With Tennessee House Speaker Beth Harwell taking a lead role, an affiliate of the Republican National Committee has launched an initiative to find women to stand as GOP candidates. Republican women from around the country gathered in Nashville last month to trade insights on recruiting and supporting their peers.
The Tennessee Republican Party has done a very good job of supporting female candidates and promoting women into leadership positions once they get elected. But let's also be clear, they've also been very lucky to have Harwell — who's charming, funny and at ease in any situation, while retaining the ability to be scary as fuck when she needs to be. If Republican leadership were the A-Team, she's Hannibal, the amiable badass. (Okay, quickly — Ron Ramsey is Murdock, the kind of crazy dude whose piloting the crew; Tom Ingram is B.A. Baracus, the not-quite-regulation muscle; and the Governor is Face, whose job is mainly to be pretty and not get in the way.)
You're not going to find many people — male or female — like Beth Harwell. But, like Hannibal, I'm sure she's very convincing when she's recruiting people.

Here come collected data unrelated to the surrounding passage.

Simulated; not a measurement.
{"title": "Selective deposition: binding and first reactions of Si₂Cl₆ [hexachlorodisilane] on Si(100)-(2×1), with one H on each dimer atom", "notation": "A star marks what is bound to the surface. SiCl₃ is trichlorosilyl.", "series": [{"series": "Selective deposition: Si₂Cl₆ [hexachlorodisilane] on each surface", "what_changes": "the surface"}, {"series": "Selective deposition: each precursor on Si(100)-(2×1), with one H on each dimer atom", "what_changes": "the precursor"}], "method": {"slab": "The slab was cut from the bulk crystal, with 7 atomic layers and an H-capped back. The lowest 2 layers and their H are held. For this record DFT relaxed all but the 32 held atoms of the slab's 80 (Si₅₆H₂₄), in a periodic cell of 10.87 by 10.87 Å at 90° (1.18 nm²) that is 30 Å high.", "dft": "Plane-wave PAW DFT, with a cutoff of 510 eV (around which the plane waves fade out), a 2×2 mesh of k-points shifted from Γ by 0.5 and 0.5 of a step, Gaussian smearing of 0.01 eV and a dipole correction. Each gas is one molecule in a box, at the same cutoff. Structures were converged on r²SCAN+rVV10's own forces, to 0.03 eV/Å unless a doubt says otherwise, by our optimiser, in which a learned potential only chooses the next point. Each energy is then a single point with a search for lower electronic states, magnetic ones included. The values in HSE06-D3(BJ), optB88-vdW, rev-vdW-DF2 and ωB97M-V are such single points on r²SCAN+rVV10's structures, and not those methods' own minima or saddles.", "search_for_poses": "Poses of the whole molecule were proposed by the learned potential PET-MAD-S 1.6.0 and another learned potential, from 240 starts and by brief 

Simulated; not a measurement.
{"formula": "Zr2Si2SeS", "space_group": "P4mm", "property": "relaxed structure and formation energy", "method": {"name": "r²SCAN", "program": "dft", "known_error": "On compounds other than oxides and halides in our tests, it missed measured formation enthalpies by 0.06 eV per atom and volumes by 1.6% on average. Its competing phases and elements may have used any of our builds. Put on one zero, their energies agreed within 0.13 meV per atom in nine of ten, but about one magnetic run in fifty ended in another state."}, "notes": ["A learned potential took the relaxation's first steps, and DFT finished it. No distortion of lower symmetry was looked for, except any that an order of spins or orbitals brings, so the crystal may be unstable against one.", "The hull is built from a list of measured and predicted phases of these elements, in the same method. Most of those were relaxed by a learned potential and then loosely by DFT, which in a few left the potential's cell as it was.", "In our tests the cohesive energies of 22 transition metals missed by 0.4 eV per atom on average, and a compound carries its elements' errors in proportion.", "The states at the Fermi level are averaged over about 0.1 eV.", "A label such as Zr1 counts that element's sites, in the structure's order.", "Our list of phases has no other structure of this formula, so none was compared."], "structure": {"cell": {"a": 3.578, "c": 8.404}, "sites": [["Zr", "1a", 0, 0, 0], ["Zr", "1b", 0.5, 0.5, 0.4836], ["Si", "2c", 0.5, 0, 0.7408], ["Se", "1a", 0, 0, 0.3591], ["S", "1b", 0.5, 0.5, 0.106]], "relaxed_in": "r²SCAN", "before_relaxation": {"source": "a calculated one from the Open Quantum Materials Database", "space_group": "P4mm", "cell": {"a": 3.584, "c": 8.406}, "sites": [["Zr", "1a", 0, 0, 0], ["Zr", "1b", 0.5, 0.5, 0.4827], ["Si", "2c", 0.5, 0, 0.7405], ["Se", "1a", 0, 0, 0.3571], ["S", "1b", 0.5, 0.5, 0.1072]]}}, "values": {"formation_energy_eV_per_atom": -1.271, "energy_above_hull_meV_per_atom": 10, "cohesive_energy_eV_per_atom": 5.64, "band_gap_eV": 0.0, "states_at_fermi_level_per_eV_per_atom": 0.1, "unenhanced_sommerfeld_coefficient_mJ_per_K2_per_mol_of_atoms": 0.23, "density_g_per_cm3": 5.4, "volume_Å3_per_atom": 17.93, "magnetic_order": "none", "dimensions_of_bonding": 3, "is_polar": true, "nearest_neighbours_Å": {"Si–Si": 2.53, "Zr–S": 2.68, "Zr–Se": 2.74}, "neighbours": {"Zr1": "4 S at 2.68 Å, 4 Si at 2.82 Å, 1 Se at 3.02 Å and 4 Zr at 3.58 Å", "Zr2": "4 Se at 2.74 Å, 4 Si at 2.81 Å, 1 S at 3.17 Å and 4 Zr at 3.58 Å", "Si": "4 Si at 2.53 Å and 4 Zr (2 at 2.81 and 2 at 2.82 Å)", "Se": "5 Zr (4 at 2.74 and 1 at 3.02 Å)", "S": "5 Zr (4 at 2.68 and 1 at 3.17 Å) [SZr₅ square pyramid]"}, "lowest_mixture_of_other_formulas": [{"formula": "ZrSiS", "space_group": "P4/nmm", "share_of_atoms": 0.5, "formation_energy_eV_per_atom": -1.357, "structure_is_from": "the Materials Project"}, {"formula": "ZrSiSe", "space_group": "P4/nmm", "share_of_atoms": 0.5, "formation_energy_eV_per_atom": -1.205, "structure_is_from": "the Materials Project"}], "energy_above_that_mixture_meV_per_atom": 10}, "notes_on_the_results": {"notes": ["Through its 1 Se and 4 S, Zr1 shares edges with 8 Zr, and corners with 4 Zr (Zr–S–Zr 141°). Through its 4 Se and 1 S, Zr2 shares edges with 8 Zr, and corners with 4 Zr (Zr–Se–Zr 135°). That count leaves out Si.", "The formation energy is relative to ω-Zr (lower in r²SCAN than its usual form), diamond Si, trigonal Se and orthorhombic S₈.", "No lower state came from starting with parallel spins.", "It has no gap, as the valence and conduction bands overlap, by at least 0.24 eV."]}, "run_times": {"relaxation_and_ground_state": ["The learned potential PET-MAD, first guess at the structure, which DFT may not use (6 atoms): 11 s on 4 vCPUs (AMD EPYC).", "r²SCAN single point, 5 runs (6 atoms): from 8 s (100 k-points, spin-polarised) to 11 s (784 k-points) on 4 vCPUs (AMD EPYC), summing to 47 s.", "r²SCAN relaxation (6 atoms, 384 k-points, 5 steps): 16 s on 4 vCPUs (AMD EPYC).", "r²SCAN relaxation (6 atoms, 784 k-points, 5 steps): 10 s on 16 vCPUs (AMD EPYC).", "r²SCAN single point with band energies, 3 runs (6 atoms, 384 k-points): from 11 s (bands at 27 k-points) to 14 s (bands at 205 k-points) on 4 vCPUs (AMD EPYC), summing to 37 s.", "r²SCAN single point with band energies (6 atoms, 384 k-points, bands at 615 k-points): 10 s on 16 vCPUs (AMD EPYC).", "Together these used 13 vCPU-minutes."]}}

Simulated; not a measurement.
{"formula": "Sr2FeRhO6", "space_group": "R-3", "property": "relaxed structure and formation energy", "method": {"name": "r²SCAN+U (U = 2.5 eV on Fe)", "program": "dft", "known_error": "On oxides and halides with a U in our tests, it missed measured formation enthalpies by 0.03 eV per atom and volumes by 1% on average. Its competing phases and elements may have used any of our builds. Put on one zero, their energies agreed within 0.13 meV per atom in nine of ten, but about one magnetic run in fifty ended in another state."}, "notes": ["A learned potential took the relaxation's first steps, and DFT finished it. No distortion of lower symmetry was looked for, except any that an order of spins or orbitals brings, so the crystal may be unstable against one.", "The hull is built from a list of measured and predicted phases of these elements, in the same method. Most of those were relaxed by a learned potential and then loosely by DFT, which in a few left the potential's cell as it was.", "The energies of the metals with a U, and of O₂, F₂ and Cl₂, each have a shift that is fitted to measured formation enthalpies.", "The states at the Fermi level are averaged over about 0.1 eV.", "The formation energy is relative to fcc Sr (ferromagnetic in r²SCAN, unlike the real metal; the moments lower that metal by about 8 meV per Sr atom), Fe's fitted energy, fcc Rh and O₂'s fitted energy.", "The calculation leaves out spin–orbit coupling, which is strong on Rh, and can change or remove the moments, and with them the order and any gap.", "r²SCAN+U can choose the wrong magnetic order, or give one to a crystal that really has none."], "caution": "Some of these results are doubtful; see the notes after them.", "structure": {"cell": {"a": 5.559, "c": 13.509}, "sites": [["Sr", "6c", 0, 0, 0.25], ["Fe", "3a", 0, 0, 0], ["Rh", "3b", 0, 0, 0.5], ["O", "18f", 0.0034, 0.4672, 0.2494]], "relaxed_in": "r²SCAN+U (U = 2.5 eV on Fe)", "before_relaxation": {"source": "a calculated one, made by putting other elements into a structure from the Materials Project or the Crystallography Open Database and relaxing it with the learned potential PET-OMat", "space_group": "R-3", "cell": {"a": 5.616, "c": 13.598}, "sites": [["Sr", "6c", 0, 0, 0.2502], ["Fe", "3a", 0, 0, 0], ["Rh", "3b", 0, 0, 0.5], ["O", "18f", 0.0039, 0.459, 0.2493]]}}, "values": {"formation_energy_eV_per_atom": -2.113, "energy_above_hull_meV_per_atom": 0, "band_gap_eV": 0.0, "states_at_fermi_level_per_eV_per_atom": 0.28, "unenhanced_sommerfeld_coefficient_mJ_per_K2_per_mol_of_atoms": 0.67, "density_g_per_cm3": 5.92, "volume_Å3_per_atom": 12.05, "magnetic_order": "ferromagnetic", "kind_of_order_is_decided_in_this_method": true, "net_moment_μB_per_formula_unit": 7.0, "dimensions_of_bonding": 3, "is_polar": false, "nearest_neighbours_Å": {"Rh–O": 1.95, "Fe–O": 1.99, "Sr–O": 2.59}, "neighbours": {"Sr": "12 O (3 at 2.59, 6 at 2.77 and 3 at 2.97 Å) [SrO₁₂ cuboctahedron]", "Fe": "6 O at 1.99 Å [FeO₆ octahedron]", "Rh": "6 O at 1.95 Å [RhO₆ octahedron]", "O": "1 Rh at 1.95 Å, 1 Fe at 1.99 Å (Rh–O–Fe 169°) and 4 Sr (1 at 2.59, 2 at 2.77 and 1 at 2.97 Å)"}, "shortest_distances_of_other_pairs_Å": {"Sr–Rh": 3.38, "Sr–Fe": 3.38, "Sr–Sr": 3.92, "Fe–Rh": 3.92}, "lowest_mixture_of_other_formulas": [{"formula": "Sr3Fe2RhO9", "space_group": "P-3m1", "share_of_atoms": 0.75, "formation_energy_eV_per_atom": -2.139, "structure_is_from": "Alexandria"}, {"formula": "SrRhO3", "space_group": "Cmcm", "share_of_atoms": 0.25, "formation_energy_eV_per_atom": -1.942, "structure_is_by_analogy": true}], "energy_above_that_mixture_meV_per_atom": -23}, "notes_on_the_results": {"notes": ["Through its 12 O, Sr shares faces with 6 Sr, 4 Fe and 4 Rh, and corners with 12 Sr. Through its 6 O, Fe shares faces with 8 Sr, and corners with 6 Rh. Through its 6 O, Rh shares faces with 8 Sr, and corners with 6 Fe.", "Another structure of this formula, one from Alexandria in space group Fm-3m, lies 3 meV per atom above the crystal, which counts as a tie, and has nearly the same volume.", "The Rh ions lie on a symmetry axis and, by a rough count from the net moment, may have their d level partly filled. Uniform strains that split it led to no clearly lower state, but no run started from a Jahn–Teller distortion that alternates from ion to ion. So r²SCAN+U could have missed a gap that needs such a distortion, or an order of the orbitals or charges.", "Occupations of the d shells' natural orbitals, out of 1 for each spin, with U = 2.5 eV on Fe: Fe, majority 1.00 × 3, 0.98 × 2 and minority 0.22 × 2, 0.15, 0.14 × 2.", "The electrons with a U may settle in several states, and this is the lowest that a search found in this cell.", "Its electrons could fill whole bands, but these overlap the next by at least 0.71 eV.", "The crystal comes out as a metal with its U, which suits insulators: a U favours moments, and an order of charges or orbitals that would open a gap can be missed."]}, "run_times": {"relaxation_and_ground_state": ["r²SCAN+U single point, 9 runs (10 atoms): from 5 s (4×4×4 k-mesh, spin-polarised) to 9 s (80 k-points, spin-polarised) on 4 vCPUs (AMD EPYC), summing to 60 s.", "r²SCAN+U single point, 13 runs (spin-polarised): from 7 s (10 atoms, 162 k-points, light settings) to 49 s (40 atoms, 128 k-points, light settings) on 16 vCPUs, summing to 3.5 min.", "r²SCAN+U search for the lowest filling of the orbitals, 3 runs (spin-polarised, light settings): from 6 s (10 atoms, 3×3×3 k-mesh) to 1.8 min (20 atoms, 12 k-points) on 4 vCPUs (AMD EPYC), summing to 2.0 min.", "r²SCAN+U relaxation, 7 runs (spin-polarised): from 13 s (10 atoms, 7×7×7 k-mesh, 5 steps) to 3.2 min (40 atoms, 100 k-points, 13 steps) on 16 vCPUs, summing to 15 min.", "r²SCAN+U single point, 3 runs (20 atoms, spin-polarised): from 10 s (32 k-points) to 71 s (405 k-points) on 16 vCPUs (AMD EPYC), summing to 92 s.", "r²SCAN+U relaxation (20 atoms, 168 k-points, spin-polarised, 16 steps): 5.6 min on 16 vCPUs (AMD EPYC).", "r²SCAN+U single point with band energies, 2 runs (10 atoms, 1,024 k-points, spin-polarised): 13 s (bands at 7 k-points) and 20 s (bands at 294 k-points) on 16 vCPUs (AMD EPYC).", "Together these used 7.1 vCPU-hours."]}}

But I thought it was really interesting the reasons why more women aren't Republican:
“Women, as well as men, tend to be in favor of abortion but want more restrictions,” said Susan Carroll, a senior scholar at Rutgers University’s Center for the American Woman and Politics.
The differences between men and women are wider on several other issues, including some that are prominent on the public policy agenda in Washington.
Women are twice as likely as men, for example, to say that only authorized personnel should own guns. On the flip side, only half as many women say there should be no restrictions whatsoever on gun ownership.
Women also are more likely to favor letting illegal immigrants who entered the United States as children remain in the country. Women favor same-sex marriage more than men do. And women are more likely than men to favor government assistance to the poor and unemployed.
I think there's an important reality here. When social services fall short, most people's first instinct is not to go to churches or charities — it's to go to their families. When elderly people can't make it on their own and the government funds they thought they could rely on aren't there, they move in with their kids. When people can't get the healthcare they need, some woman is going to end up nursing them the best she can.
And who still bears most of the responsibility for the household? Women. It's very easy to think that the woman in front of you buying 13 2-liters of Mountain Dew with food stamps shouldn't be getting food stamps when you don't know her. When it's your sister-in-law and you know whose fridge she's going to be raiding if she gets kicked off the dole, you figure it's better for her to cheat the government than to mooch off you.
For women, the identity of just who has to pick up the slack when the government doesn't or can't provide a safety net looks just like the face we see in the mirror. All that rhetoric about people being a burden to taxpayers? How can it ring true to the people who would actually be burdened by the collapse of our safety net?
If Republicans want to bring more women into the fold, they have to find a way to not make having Republicans in power suck so bad for women.